GHSA-3R75-XC34-5F44

Vulnerability from github – Published: 2026-05-21 19:28 – Updated: 2026-05-21 19:28
VLAI
Summary
Crawlee for Python: SSRF via sitemap-derived URLs
Details

Overview

  • Vulnerability type: Blind SSRF
  • Affected components: src/crawlee/_utils/sitemap.py, src/crawlee/_utils/robots.py, src/crawlee/request_loaders/_sitemap_request_loader.py, and all built-in HTTP clients.
  • Trigger: an attacker-controlled sitemap or robots.txt containing a URL that points to an internal host (layer 1) or uses a non-http scheme (layer 2).
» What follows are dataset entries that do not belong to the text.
| Compound | Symmetry | Method | Result |
|---|---|---|---|
| LiScIn2Br6 | P21/c, No. 14 | r²SCAN+rVV10 | mean Bader basin volume (Li) 3.9 Å³; mean Bader basin volume (Sc) 10.3 Å³; mean Bader basin volume (In) 29.8 Å³; mean Bader basin volume (Br) 35.4 Å³ |
| HfFeSi2 | Immm, No. 71 | DFT (r2SCAN) | mean Bader basin volume (Hf) 13.0 Å³; mean Bader basin volume (Fe) 11.9 Å³; mean Bader basin volume (Si) 15.4 Å³ |
| TaFe9Al2 | P4/mmm, No. 123 | DFT (r2SCAN) | mean Bader basin volume (Ta) 14.2 Å³; mean Bader basin volume (Fe) 13.3 Å³; mean Bader basin volume (Al) 7.1 Å³ |
| Rb2GaTiBr6 | P21/c, No. 14 | r²SCAN+U+rVV10 | mean Bader basin volume (Rb) 29.1 Å³; mean Bader basin volume (Ga) 21.7 Å³; mean Bader basin volume (Ti) 10.5 Å³; mean Bader basin volume (Br) 38.9 Å³ |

Compound  Symmetry  Case  Method  Remark  Result
CaBaBO3F  #174  -  SevenNet-l3i5 (machine-learned potential)  -  average volume per atom 15.4 Å³/atom
Mo2TiCN2  #107  -  PET-OMAD-S (machine-learned potential)  -  stiffness matrix element C11 462.9 GPa; stiffness matrix element C12 295.3 GPa; stiffness matrix element C13 206.8 GPa; stiffness matrix element C33 251.2 GPa; stiffness matrix element C44 -195.6 GPa
Fe4LaCa3C4  #107  under biaxial strain of -1.5% in the (100) plane  DFT-HSE06  -  calculated band gap E_g 0.00 eV
SrYAg2  P4/mmm  -  DFT-PBEsol  -  min. optical phonon freq. at Γ (imag. as negative) 69.65 cm⁻¹; phonon contribution to the basal-plane electrical resistivity at 300 K 18.63 μΩ·cm; phonon-limited electrical resistivity ρ_c at 300 K 24.11 μΩ·cm; electron-phonon coupling constant λ 0.385; conduction-electron mean free path at 300 K 6.407 nm
CdAg2GeCl6  #146  -  r2SCAN+rVV10+SOC  -  calculated minimum direct band gap 3.046 eV
Hg4S3Te  R3m  -  DFT-PBEsol  -  formation enthalpy -0.16 eV per atom
CaO2  #33  under biaxial strain of -3% in the (001) plane  DFT-r2SCAN  without LO-TO splitting  top zone-centre optical mode 892 cm⁻¹
Pb3CdSSeTe2  #8  -  vdW-DF2  doubtful  electron effective mass 0.33 m_e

Simulation summary

With BEEF-vdW, we obtain for Bi8Te3 in R-3m a ΔH_f of -0.1 eV/atom.
Calculations on argyrodite Li6PO5Cl with r2SCAN meta-GGA yield a ΔH_f of -2.4 eV/atom.
With WC, we obtain for ordered Cd0.2Hg0.8S0.6Te0.4 in Imm2 a ΔH_f of -0.3 eV/atom.
With DFT-LDA, we obtain for Fe2Ni9Ge in P4/mmm (remark: doubtful: it includes the strain energy of another functional's geometry) a ΔH_f of -0.1 eV/atom.
Calculations on TaV6 in I4/mmm with PET-MAD-S 1.6 (machine-learned potential) yield a ΔH_f of 0.0 eV/atom.
With HSE06 hybrid DFT, we obtain for CsTaAs2O8 in C2/m a ΔH_f of -1.9 eV/atom.
Calculations on Y6In3O2 in I4/mmm with r²SCAN+D3(BJ)-ATM yield a ΔH_f of -1.5 eV/atom.
With PET-OMat-S (machine-learned potential), we obtain for Pb2CdBeS4 in P3m1 a ΔH_f of -0.5 eV/atom.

First-principles data

r²SCAN run on Mg2CuAl (#194) finished: bulk modulus = 68 GPa
r²SCAN run on CaCo2Si2 (#139) finished: bulk modulus = 120 GPa
r²SCAN run on TaNbInC (#164) finished: bulk modulus = 179 GPa
r²SCAN run on Pt3Cu5 (#65) finished: bulk modulus = 202 GPa
r²SCAN run on NaMgRhH6 (#216) finished: bulk modulus = 54 GPa
r²SCAN run on RhPtGa3 (#71) finished: bulk modulus = 155 GPa
r²SCAN run on Tb3Ag3Ga8 (#71) finished: bulk modulus = 90 GPa
r²SCAN run on Bi3HfNbO9 (#4) finished: bulk modulus = 71 GPa
r²SCAN run on Ca2CuSn2 (#12) finished: bulk modulus = 52 GPa
r²SCAN run on CaMnRuGe2 (#119) finished: bulk modulus = 96 GPa
r2SCAN+U run on TiVO4 (#31) finished: bulk modulus = 174 GPa
r2SCAN+U run on Ca3MgFe2(CO3)6 (P-1) finished: bulk modulus = 100 GPa
r²SCAN run on SnSi2O6 (C2/c) finished: bulk modulus = 109 GPa
r²SCAN run on NdAu3Al7 (#167) finished: bulk modulus = 111 GPa
r²SCAN run on HfSb2 (Pnnm) finished: bulk modulus = 89 GPa
r²SCAN run on Zr3Ni6Ga2 (#229) finished: bulk modulus = 162 GPa
r²SCAN run on Y2Ni3CuSi4 (P-4m2) finished: bulk modulus = 145 GPa
r²SCAN run on LaCo6Sn6 (#191) finished: bulk modulus = 108 GPa
r2SCAN+rVV10 run on C20H12Cd3N2O12 (#2) finished: bulk modulus = 38 GPa
r²SCAN run on CaNi2SiP (P4/nmm) finished: bulk modulus = 131 GPa
r2SCAN+U run on Ni3O4 (C2/m) finished: bulk modulus = 164 GPa
r²SCAN run on Sc4PdInAl2 (R-3m) finished: bulk modulus = 87 GPa
r²SCAN run on CaAl12 (#139) finished: bulk modulus = 78 GPa
r²SCAN run on Pd3CuIn2 (P4/mmm) finished: bulk modulus = 145 GPa
r2SCAN+rVV10 run on ZnAl2Te2Se2 (P1) finished: bulk modulus = 42 GPa
r2SCAN+rVV10 run on AgInSeS (Cc) finished: bulk modulus = 52 GPa
r2SCAN+rVV10 run on Al2SbSe4 (#126) finished: bulk modulus = 27 GPa
r²SCAN run on HfGaAl (Cmmm) finished: bulk modulus = 115 GPa
r2SCAN+rVV10 run on Pt2InTe3 (#164) finished: bulk modulus = 56 GPa
r²SCAN run on BiRhO3 (Pnma) finished: bulk modulus = 194 GPa
r2SCAN+U+rVV10 run on Co5MnO12 (#12) finished: bulk modulus = 80 GPa
r²SCAN run on Sc4Pd3Ge (#166) finished: bulk modulus = 112 GPa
CoCp(CO)2 adsorbed on hydroxylated monoclinic HfO2(-111), with 2.3 terminal OH and 2.3 bridging OH per nm², coverage 0.76 per nm², intact by ωB97M-V//r2SCAN+rVV10 (remark: not checked against measurements; a bond of the surface opens) → adsorption energy (negative if bound) -0.99 eV
CH2CF2 adsorbed on the Ir(111) surface by RPBE//rev-vdW-DF2 (remark: the same calculation in rev-vdW-DF2 missed its lab check) → adsorption energy (negative if bound) -0.56 eV, formation energy (against CH4(g), HF(g) and H2(g)) 3.46 eV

According to SevenNet-0 (machine-learned potential), ZrTi3O2S2 (space group P3m1) (remark: doubtful: it relaxed to a cell whose proportions differ from the given one's by over 8%) has an atomic volume of 13.0 Å³ per atom.

At the DFT (LDA) level, YPd7 (space group Fm-3m) shows an atomic volume of 15.2 Å³ per atom.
Compound	Theory	Remark	Reaction enthalpy at 298 K [kJ/mol]
gas-phase reaction OCHNCO → NHCO + CO	optB88-vdW//PBE0-D3(BJ)	not checked against measurements	24.5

With r2SCAN meta-GGA, we obtain for Au7Sb3 (space group Immm, No. 71) a states at Fermi level with spin-orbit coupling of 0.39 per eV per atom. With HSE06 hybrid DFT, we obtain for Al5P3Se3 (space group Pmm2, No. 25) a calculated least direct gap of 1.75 eV and a calculated band gap with spin-orbit coupling of 1.67 eV. With r2SCAN meta-GGA, we obtain for NbRhPt14 (space group P4/mmm) a resistivity times mean free path along worst axis of 8.60 ×10⁻¹⁶ Ω m² and a spin polarisation of current of -1 %. Calculations on Ba3PdIn (space group C2/m, No. 12) with r2SCAN meta-GGA yield a bulk modulus of 19 GPa. Calculations on K2TiSi3O9 (space group P63/m, No. 176) with r2SCAN shifted to the HSE06 gap yield a refractive index at long wavelengths of 1.69, an electronic permittivity of 2.87, a refractive index at 589 nm of 1.72, a birefringence at long wavelengths of 0.044, a birefringence at 589 nm of 0.049 and a Abbe number of 39. With r2SCAN meta-GGA, we obtain for Mg2In3Bi (space group P-1, No. 2) a nearest neighbours (Mg–Bi) of 2.96 Å, a nearest neighbours (In–In) of 2.98 Å and a nearest neighbours (Mg–In) of 3.01 Å. Calculations on K3Sr2PuO6 (space group C2/m, No. 12) with r2SCAN meta-GGA yield a formation energy of -2.59 eV per atom. With r2SCAN meta-GGA, we obtain for Ti2MnPt (space group P4/mmm, No. 123) a quadrupole coupling size (Mn) of 8.92 MHz and a highest NQR line (Mn) of 2.68 MHz. With r2SCAN meta-GGA, we obtain for Sc5Pd2 (space group Ibam, No. 72) an electrons per atom (filled shells, Sc 3d) of 1.8, a band centre from the Fermi level (filled shells, Sc 3d) of -1.39 eV, an electrons per atom (filled shells, Pd 4d) of 9.2 and a band centre from the Fermi level (filled shells, Pd 4d) of -3.69 eV. With r2SCAN shifted to the HSE06 gap, we obtain for Sr3P3O10Cl (space group Pnma, No. 62) an onset of direct absorption at 1 per μm of 7.37 eV, a calculated onset above band gap of 0.33 eV, an onset of direct absorption at 10 per μm of 8.70 eV, a direct absorption at 589 nm of 0.00 per μm and an efficiency of an ideal solar cell 0.5 μm thick by direct absorption of 0.0 %. Calculations on NaLi2RhH6 (space group P-3m1, No. 164) with r2SCAN shifted to the HSE06 gap yield a refractive index at long wavelengths of 1.76, an electronic permittivity of 3.10, a refractive index at 589 nm of 1.80, a birefringence at long wavelengths of 0.059, a birefringence at 589 nm of 0.070 and a Abbe number of 26. With r2SCAN+rVV10, we obtain for CsH (space group Cmcm, No. 63) a distance to the next valence band of 0.00 eV. With r2SCAN meta-GGA, we obtain for Y2Zn (space group I4/mmm, No. 139) a net magnetic moment of 0.00 μB per atom. With r2SCAN meta-GGA, we obtain for FrTaF6 (space group R-3, No. 148) a mean Bader basin volume (Fr) of 40.6 Å³, a mean Bader basin volume (Ta) of 8.6 Å³ and a mean Bader basin volume (F) of 17.1 Å³. Calculations on La2YRhO6 (space group P21/c, No. 14) with r2SCAN meta-GGA yield a mean Bader charge (La) of 2.13 e, a mean Bader charge (Y) of 2.15 e, a mean Bader charge (Rh) of 1.35 e and a mean Bader charge (O) of -1.29 e. With r2SCAN+rVV10, we obtain for CuAlGeTe4 (space group I-4) a shear modulus of 23.8 GPa, a Young's modulus of 59.3 GPa, a Poisson ratio of 0.25, a density of 5.49 g/cm³, a hydrostatic bulk modulus of 39.4 GPa and a universal anisotropy index of 0.66.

Two-layer SSRF via sitemap-derived URLs:

1) Cross-host HTTP SSRF

Base case, affects every HTTP client.** Sitemap entries and robots.txt Sitemap: directives were accepted regardless of the host they pointed to. A sitemap on example.com could push http://internal.corp/admin into the crawler's queue, and the configured HTTP client would dispatch the request.

2) Non-HTTP scheme SSRF

Escalation, only CurlImpersonateHttpClient.** Nested-sitemap fetching dispatches the URL straight to the HTTP client, bypassing the Request construction step where Pydantic enforces http(s). Combined with the libcurl-backed CurlImpersonateHttpClient, this lets gopher://, file://, dict://, ftp://, etc., through.

Root cause

Crawlee already validates URL schemes through Pydantic's AnyHttpUrl (via validate_http_url in src/crawlee/_utils/urls.py) wherever a crawl target is materialised as a Request: the Request.url field is declared as Annotated[str, BeforeValidator(validate_http_url), Field(frozen=True)]. Anything that becomes a Request is therefore guaranteed to be http(s).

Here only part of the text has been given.